Talented Anna Quick, Phoebe Hine, Sophie Lane and Emma Parker imbue their monologues with vulnerability, pathos and quietness. This marks them out as real figures, in sharp contrast with their workplace personas and cartoonish grotesques that are the customers. Each impress as they make instant switches of character, aided by well-timed lighting changes.
Guy Steddon’s direction ensures the action and transitions flow smoothly but one questions his decision to include a live band. As good as the musicians are, they neither integrate with nor enhance, the show.
Review #3: Art
Publication: N.O.D.A – National Operatic and Dramatic Association
Reviewer: Phillip Hall – Regional representative for South East Region District 1 – Mid Sussex
How many amateur companies could find four ladies with the talent of Anna Quick, Phoebe Hine, Sophie Lane and Emma Parker? What performance they gave!
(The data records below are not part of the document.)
Simulation summary

| crystal | system | theory | remark | result |
|---|---|---|---|---|
| amorphous porous organosilicate (SiCOH) with a 2:3 molar ratio of methyl groups to silicon (Si₂₇C₁₈O₄₅H₅₄ structural model) | reaction Si-O + HCl → Si-Cl + H-O of one molecule with one Si-O bond, attack at the Si of one SiO3C1 unit, 1.64 Å bond picked for low saddle-point energy, leaving O shared by 2 Si with a bridging angle of 133° | PBE0-D3(BJ) on r2SCAN+rVV10 geometries | the glass is a bond-switching model | computed band gap Eg at Γ of the pristine host (no molecule present) 7.70 eV; computed supercell band gap at Γ with the unreacted molecule nearby 7.74 eV; computed band gap Eg of the simulation cell (Γ point, product) 7.73 eV |
| H-free amorphous silicon oxycarbide with 9 at.% C (Si₄₂C₁₀O₆₄ model) | reaction Si-O + H2O → Si-OH + H-O of one molecule with one Si-O bond, single site chosen for a low-energy TS and product: bond length 1.68 Å, Si under attack bound to 3 O and 1 C, departing O bound to 2 Si with a bond angle of 125° | PBE0-D3(BJ) on r2SCAN+rVV10 geometries | the glass is a bond-switching model | computed band gap Eg at Γ of the pristine host (no molecule present) 7.16 eV; computed supercell band gap at Γ with the unreacted molecule nearby 7.12 eV; computed transition-state band gap at Γ 7.31 eV; computed band gap Eg of the simulation cell (Γ point, product) 7.41 eV |
| Si₂₈B₂₄N₅₄C₈H₁₀ model of amorphous SiBCN with 8 at.% hydrogen | reaction B-N + HF → B-F + H-N of one molecule with one B-N bond, scission of a representative 1.43 Å bond, with 3 N around the attacked boron and 3 B around the leaving nitrogen, whose other bonds lie 111° and 123° from it | r2SCAN+rVV10 | the glass is a bond-switching model; this glass's gap and easiest reactions may be those of defects; the attacked bond doesn't fully break | computed transition-state band gap at Γ 2.68 eV; computed band gap Eg of the simulation cell (Γ point, product) 2.68 eV |
| amorphous TiO₂ network | reaction Ti-O + H2O → Ti-OH + H-O of one molecule with one Ti-O bond, single typical site: bond length 1.77 Å, Ti under attack with 6 O neighbors, departing O with 2 Ti neighbors and a bond angle of 155° | r2SCAN+rVV10 | a learned potential made the glass; the attacked bond doesn't fully break | computed transition-state band gap at Γ 2.84 eV; computed band gap Eg of the simulation cell (Γ point, product) 3.00 eV |
| borosilicate glass (Si₃₀B₈O₇₂ model, Si:B = 15:4) | reaction Si-O + HF → Si-F + H-O of one molecule with one Si-O bond, attack on the Si of an SiO4 unit at one 1.62 Å bond chosen for a low saddle point, leaving O shared by 2 Si with a bridging angle of 130° | PBE0-D3(BJ) on r2SCAN+rVV10 geometries | the glass is a bond-switching model | computed band gap Eg at Γ of the pristine host (no molecule present) 8.24 eV; computed supercell band gap at Γ with the unreacted molecule nearby 8.23 eV |
| amorphous Al₂O₃ network | reaction Al-O + HCl → Al-Cl + H-O of one molecule with one Al-O bond, breaking one 1.88 Å bond, chosen for its low saddle-point energy, between an attacked Al with 5 O ligands and a leaving O linking 3 Al at 94° and 131° to the bond | PBE0-D3(BJ) on r2SCAN+rVV10 geometries | a learned potential made the glass; the molecule falls apart with no barrier; the attacked bond doesn't fully break | computed band gap Eg of the simulation cell (Γ point, product) 6.23 eV |
| amorphous AlN network | reaction Al-N + H2O → Al-OH + H-N of one molecule with one Al-N bond, at one 2.04 Å bond chosen for a low-lying TS, where the attacked Al has 4 N neighbors and the leaving N has 4 Al, at 87°, 114° and 116° to the bond | PBE0-D3(BJ) on r2SCAN+rVV10 geometries | a learned potential made the glass | computed band gap Eg at Γ of the pristine host (no molecule present) 4.21 eV; computed supercell band gap at Γ with the unreacted molecule nearby 4.32 eV; computed transition-state band gap at Γ 4.29 eV; computed band gap Eg of the simulation cell (Γ point, product) 4.38 eV |
| hydrogenated amorphous silicon carbonitride (SiCN:H) with 39% H (modelled as Si36N22C28H54) | reaction Si-H + H2S → Si-SH + H2 of one molecule with one Si-H bond, at one 1.49 Å bond picked for a low transition state, with the attacked Si bonded to 1 H, 2 N and 1 C, and the leaving H to 1 Si | PBE0-D3(BJ) on r2SCAN+rVV10 geometries | the glass is a bond-switching model | computed band gap Eg at Γ of the pristine host (no molecule present) 5.49 eV; computed supercell band gap at Γ with the unreacted molecule nearby 5.54 eV; computed transition-state band gap at Γ 4.49 eV; computed band gap Eg of the simulation cell (Γ point, product) 5.60 eV |
| amorphous ZrO₂ network | reaction Zr-O + H2 → Zr-H + H-O of one molecule with one Zr-O bond, scission of a representative 2.12 Å bond, with 7 O around the attacked zirconium and 3 Zr around the leaving oxygen, whose other bonds lie 107° and 108° from it | PBE0-D3(BJ) on r2SCAN+rVV10 geometries | a learned potential made the glass; the attacked bond doesn't fully break | computed transition-state band gap at Γ 5.23 eV; computed band gap Eg of the simulation cell (Γ point, product) 5.40 eV |
| Si₄₀O₄₀N₁₈C₁₀H₁₄ model of amorphous SiOCN with 11 at.% hydrogen | reaction Si-C + HF → Si-F + H-C of one molecule with one Si-C bond, one bond selected for low E_product, r = 1.98 Å, θ(Si–C–X) = 101°/102°/140°, nearest neighbors of attacked Si: 3 O and 1 C, of leaving C: 2 H and 2 Si | PBE0-D3(BJ) on r2SCAN+rVV10 geometries | the glass is a bond-switching model | computed band gap Eg at Γ of the pristine host (no molecule present) 6.46 eV; computed supercell band gap at Γ with the unreacted molecule nearby 6.48 eV; computed transition-state band gap at Γ 6.31 eV; computed band gap Eg of the simulation cell (Γ point, product) 6.56 eV |
| Si₃₂P₄O₇₄ supercell representing PSG with Si/P = 8 | reaction P-O + HCl → P-Cl + H-O of one molecule with one P-O bond, attack on the P of an PO4 unit at one 1.6 Å bond chosen for a low saddle point, leaving O shared by 2 P with a bridging angle of 133° | r2SCAN+rVV10 | the glass is a bond-switching model; the highest of 2 saddles; a higher saddle may lie on the way | computed transition-state band gap at Γ 4.99 eV |
| Si₃₆O₇₅H₆ model of amorphous SiO₂ with a 1:6 OH-to-Si ratio | reaction Si-OH + HF → Si-F + H2O of one molecule with one Si-OH bond, at one typical 1.61 Å bond of the attacked SiO4 unit, leaving O attached to 1 H and 1 Si, its other bond at 119° to this one | PBE0-D3(BJ) on r2SCAN+rVV10 geometries | the glass is a bond-switching model; a higher saddle may lie on the way | computed transition-state band gap at Γ 8.06 eV |
| normal-density amorphous SiO₂ generated by bond switching | reaction Si-O + H2O → Si-OH + H-O of one molecule with one Si-O bond, attack on the Si of an SiO4 unit at one 1.63 Å bond chosen for a low saddle point, leaving O shared by 2 Si with a bridging angle of 130° | PBE0-D3(BJ) on r2SCAN+rVV10 geometries | the glass is a bond-switching model | computed band gap Eg at Γ of the pristine host (no molecule present) 8.31 eV; computed supercell band gap at Γ with the unreacted molecule nearby 7.89 eV; computed transition-state band gap at Γ 8.12 eV; computed band gap Eg of the simulation cell (Γ point, product) 8.30 eV |
| amorphous Hf₂Si₂O₅N₂ network | reaction Hf-O + H2O → Hf-OH + H-O of one molecule with one Hf-O bond, scissile bond of 1.96 Å chosen to give a low-energy product, attacked Hf center 6-fold coordinated by O, departing O 2-fold by Hf with a bond angle of 147° | PBE0-D3(BJ) on r2SCAN+rVV10 geometries | a learned potential made the glass | computed band gap Eg at Γ of the pristine host (no molecule present) 4.85 eV; computed supercell band gap at Γ with the unreacted molecule nearby 4.91 eV |
| amorphous Si₂N₂O network | reaction Si-O + H2O → Si-OH + H-O of one molecule with one Si-O bond, one representative site, d(Si–O) = 1.64 Å, ∠Si–O–Si = 128°, attacked Si bound to 1 O + 3 N, leaving O to 2 Si | PBE0-D3(BJ) on r2SCAN+rVV10 geometries | a learned potential made the glass; the attacked bond doesn't fully break | computed transition-state band gap at Γ 5.25 eV; computed band gap Eg of the simulation cell (Γ point, product) 5.39 eV |
| sp²-bonded a-BN | reaction B-N + NH3 → B-NH2 + H-N of one molecule with one B-N bond, single reaction site chosen for low ETS and low E_product, 1.51 Å bond, first shell of attacked B: 3 N, of leaving N: 3 B, θ at N = 105° and 135° relative to the bond | PBE0-D3(BJ) on r2SCAN+rVV10 geometries | the glass is a bond-switching model | computed band gap Eg at Γ of the pristine host (no molecule present) 4.25 eV; computed band gap Eg of the simulation cell (Γ point, product) 4.34 eV |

Guy Steddon described the play as “Not an easy undertaking” for the four actors. As understatements go this must be one of the classics. His excellent direction ensured constant movement about the stage area with never a pause for breath.
It is impossible to comment on the individual performances as they were all of equal merit. The four soliloquies were brilliantly delivered each with exactly the right pace and emotion. The heated exchange between Mel and Carol was very real and almost a disappointment when it failed to develop into something physical. Nicky’s birthday party scene was also very slick with Sophie’s drunken, lung-busting distress being quite memorable.
The setting was ideal in its simplicity with perfectly timed and subtle lighting to move from one sequence to the next.
Kittiehawk & The Jets provided an enjoyable introduction and closing to the evening with a more extended interval performance missed by those of us who chose to seek refreshment. Pity – that was our loss.
This was an admirable performance of a very demanding play. The language and frankness of the dialogue was, no doubt, not to the taste of all in the audience but this cast succeeded in making it perfectly natural for their characters. The Shakers’ customers were certainly an odd assortment. One can only wonder what those who were less odd thought of the staff.
As an afterthought – mine is a pint of Harveys Best Bitter. Thank you!